[Text]
[Start of Attachment]

Notes to Consolidated Financial Statements

 

December 31, 2010 and March 31, 2011

 

(1)                     Organization

 

Antero Resources LLC, a limited liability company, and its consolidated subsidiaries (collectively referred to as the Company, we, or our) are engaged in the exploration for and the production of natural gas, natural gas liquids (NGLs), and oil onshore in the United States in unconventional reservoirs, which can generally be characterized as fractured shales and tight sand formations. Our properties are primarily located in the Appalachian Basin in West Virginia and Pennsylvania, the Arkoma Basin in Oklahoma, and the Piceance Basin in Colorado. We also have certain midstream gathering and pipeline operations, which are ancillary to our interests in producing properties in these basins. Our corporate headquarters are in Denver, Colorado.

 

Our consolidated financial statements as of December 31, 2010 and March 31, 2011 include the accounts of Antero Resources LLC, and its directly and indirectly owned subsidiaries. The subsidiaries include Antero Resources Corporation (Antero Arkoma), Antero Resources Piceance Corporation (Antero Piceance), Antero Resources Pipeline Corporation (Antero Pipeline), Antero Resources Appalachian Corporation and its subsidiary, Antero Resources Bluestone LLC (Antero Appalachian), and Antero Resources Finance Corporation (Antero Finance) (collectively referred to as the Antero Entities).

 

(2)                     Basis of Presentation and Significant Accounting Policies

 

(a)                      Basis of Presentation

 

These consolidated financial statements have been prepared pursuant to the rules and regulations of the Securities and Exchange Commission (SEC) applicable to interim financial information and should be read in the context of the December 31, 2010 consolidated financial statements and notes thereto for a more complete understanding of the Company’s operations, financial position, and accounting policies. The December 31, 2010 consolidated financial statements have been filed with the SEC in Antero Resources Finance Corporation’s Annual Report on Form 10-K for the year ended December 31, 2010.

[End of Attachment]

[Tasks and exercises]
[1] According to the notes to consolidated financial statements, in which city and state are the corporate headquarters of Antero Resources LLC?
[2] List the three basins where, per the notes to consolidated financial statements, the company's properties are primarily located, and give the state or states named for each.

[Supplied material]

[Start of Attachment]

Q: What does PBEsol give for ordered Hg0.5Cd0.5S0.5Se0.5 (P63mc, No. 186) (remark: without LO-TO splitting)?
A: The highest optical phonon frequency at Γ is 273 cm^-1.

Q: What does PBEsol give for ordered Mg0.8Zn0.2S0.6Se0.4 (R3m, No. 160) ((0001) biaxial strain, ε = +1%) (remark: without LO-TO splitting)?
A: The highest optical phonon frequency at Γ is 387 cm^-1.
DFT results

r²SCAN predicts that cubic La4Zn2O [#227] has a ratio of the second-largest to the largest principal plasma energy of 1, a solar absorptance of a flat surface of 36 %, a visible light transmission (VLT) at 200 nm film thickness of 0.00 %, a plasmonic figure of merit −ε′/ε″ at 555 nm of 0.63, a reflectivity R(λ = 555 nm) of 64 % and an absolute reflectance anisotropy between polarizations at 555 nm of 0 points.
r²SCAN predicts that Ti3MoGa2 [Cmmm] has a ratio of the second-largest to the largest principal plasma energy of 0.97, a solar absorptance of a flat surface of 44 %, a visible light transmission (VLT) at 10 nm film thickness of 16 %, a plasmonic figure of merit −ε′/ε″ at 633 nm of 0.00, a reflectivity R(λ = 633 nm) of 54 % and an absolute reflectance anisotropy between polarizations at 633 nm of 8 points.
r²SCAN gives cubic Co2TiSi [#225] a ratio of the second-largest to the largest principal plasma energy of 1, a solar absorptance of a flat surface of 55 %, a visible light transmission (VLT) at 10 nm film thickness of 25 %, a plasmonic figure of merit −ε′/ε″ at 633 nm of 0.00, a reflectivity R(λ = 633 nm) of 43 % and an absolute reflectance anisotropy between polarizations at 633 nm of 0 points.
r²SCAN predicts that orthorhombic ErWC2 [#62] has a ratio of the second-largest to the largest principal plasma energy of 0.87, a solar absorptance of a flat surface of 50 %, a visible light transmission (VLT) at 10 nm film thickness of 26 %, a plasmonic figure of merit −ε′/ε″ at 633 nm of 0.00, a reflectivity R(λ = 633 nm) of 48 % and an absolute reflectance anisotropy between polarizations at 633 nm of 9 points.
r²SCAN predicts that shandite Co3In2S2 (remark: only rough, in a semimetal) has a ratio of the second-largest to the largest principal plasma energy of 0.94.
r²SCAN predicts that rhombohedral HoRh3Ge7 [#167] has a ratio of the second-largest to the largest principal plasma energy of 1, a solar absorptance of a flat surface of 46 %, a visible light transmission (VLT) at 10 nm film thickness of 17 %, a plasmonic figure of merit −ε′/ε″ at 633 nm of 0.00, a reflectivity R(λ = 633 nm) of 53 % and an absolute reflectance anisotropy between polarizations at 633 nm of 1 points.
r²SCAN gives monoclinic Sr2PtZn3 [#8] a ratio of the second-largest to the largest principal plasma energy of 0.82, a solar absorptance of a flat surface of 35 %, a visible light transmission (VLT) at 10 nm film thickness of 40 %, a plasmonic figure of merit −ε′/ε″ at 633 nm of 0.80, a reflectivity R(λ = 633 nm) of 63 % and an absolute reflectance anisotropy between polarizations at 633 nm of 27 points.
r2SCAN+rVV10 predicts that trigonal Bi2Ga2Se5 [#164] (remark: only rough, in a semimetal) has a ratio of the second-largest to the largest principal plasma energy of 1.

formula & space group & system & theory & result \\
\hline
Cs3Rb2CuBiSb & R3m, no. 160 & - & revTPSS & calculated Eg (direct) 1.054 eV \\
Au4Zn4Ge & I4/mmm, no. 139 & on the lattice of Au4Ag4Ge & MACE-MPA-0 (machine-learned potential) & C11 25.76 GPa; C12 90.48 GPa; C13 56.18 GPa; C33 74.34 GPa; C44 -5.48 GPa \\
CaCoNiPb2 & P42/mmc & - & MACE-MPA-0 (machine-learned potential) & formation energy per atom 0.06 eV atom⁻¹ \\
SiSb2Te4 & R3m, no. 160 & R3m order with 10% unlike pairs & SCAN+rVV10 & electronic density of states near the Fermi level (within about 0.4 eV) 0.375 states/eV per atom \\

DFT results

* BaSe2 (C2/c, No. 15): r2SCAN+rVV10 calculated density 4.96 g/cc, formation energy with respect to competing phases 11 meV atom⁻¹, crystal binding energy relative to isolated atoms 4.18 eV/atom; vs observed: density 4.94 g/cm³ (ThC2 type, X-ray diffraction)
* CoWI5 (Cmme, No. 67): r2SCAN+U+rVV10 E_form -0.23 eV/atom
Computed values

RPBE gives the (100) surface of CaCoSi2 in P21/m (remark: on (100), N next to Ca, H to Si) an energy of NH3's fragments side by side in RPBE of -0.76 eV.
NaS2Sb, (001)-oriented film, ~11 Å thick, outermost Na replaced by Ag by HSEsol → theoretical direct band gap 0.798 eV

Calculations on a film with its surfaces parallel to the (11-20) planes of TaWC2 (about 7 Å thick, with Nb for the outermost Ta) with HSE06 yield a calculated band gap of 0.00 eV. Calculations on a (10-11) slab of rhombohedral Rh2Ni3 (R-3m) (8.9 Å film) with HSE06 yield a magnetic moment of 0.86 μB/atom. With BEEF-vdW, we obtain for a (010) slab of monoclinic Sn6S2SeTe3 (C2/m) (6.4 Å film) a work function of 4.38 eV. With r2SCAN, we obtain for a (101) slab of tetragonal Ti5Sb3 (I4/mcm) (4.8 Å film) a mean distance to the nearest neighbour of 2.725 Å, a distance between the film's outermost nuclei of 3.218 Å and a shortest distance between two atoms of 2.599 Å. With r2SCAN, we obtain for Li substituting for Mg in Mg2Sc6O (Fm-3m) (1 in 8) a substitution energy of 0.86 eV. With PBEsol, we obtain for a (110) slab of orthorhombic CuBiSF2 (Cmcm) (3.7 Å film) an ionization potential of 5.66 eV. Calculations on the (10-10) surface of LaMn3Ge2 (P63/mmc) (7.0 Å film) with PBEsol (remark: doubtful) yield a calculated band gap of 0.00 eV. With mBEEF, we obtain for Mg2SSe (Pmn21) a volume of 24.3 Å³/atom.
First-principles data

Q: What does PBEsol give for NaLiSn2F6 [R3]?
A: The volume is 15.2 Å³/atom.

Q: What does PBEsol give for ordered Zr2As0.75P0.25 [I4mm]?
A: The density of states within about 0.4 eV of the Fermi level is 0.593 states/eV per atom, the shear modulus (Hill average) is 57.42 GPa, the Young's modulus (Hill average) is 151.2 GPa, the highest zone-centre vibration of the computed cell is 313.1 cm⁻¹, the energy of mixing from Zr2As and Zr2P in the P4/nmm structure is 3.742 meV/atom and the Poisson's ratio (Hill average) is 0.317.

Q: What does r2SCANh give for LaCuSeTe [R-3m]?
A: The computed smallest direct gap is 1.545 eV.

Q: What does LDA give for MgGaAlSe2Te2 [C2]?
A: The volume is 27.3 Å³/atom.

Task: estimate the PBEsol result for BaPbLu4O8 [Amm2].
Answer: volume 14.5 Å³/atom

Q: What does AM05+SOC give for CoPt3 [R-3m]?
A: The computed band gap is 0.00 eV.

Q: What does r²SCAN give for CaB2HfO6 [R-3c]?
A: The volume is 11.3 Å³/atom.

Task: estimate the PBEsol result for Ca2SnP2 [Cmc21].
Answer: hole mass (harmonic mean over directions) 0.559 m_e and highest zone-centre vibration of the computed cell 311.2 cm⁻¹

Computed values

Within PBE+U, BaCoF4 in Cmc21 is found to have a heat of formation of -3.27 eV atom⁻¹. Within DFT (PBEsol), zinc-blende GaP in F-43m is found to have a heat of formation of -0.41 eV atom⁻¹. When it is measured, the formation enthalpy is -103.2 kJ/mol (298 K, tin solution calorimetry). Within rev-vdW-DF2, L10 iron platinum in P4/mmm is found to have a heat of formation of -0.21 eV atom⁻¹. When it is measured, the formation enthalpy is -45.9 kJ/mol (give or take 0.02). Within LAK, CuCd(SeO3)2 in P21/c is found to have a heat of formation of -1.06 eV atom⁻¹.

[End of Attachment]

[Replies]
[1] Denver, Colorado

[2]
- Appalachian Basin: West Virginia and Pennsylvania
- Arkoma Basin: Oklahoma
- Piceance Basin: Colorado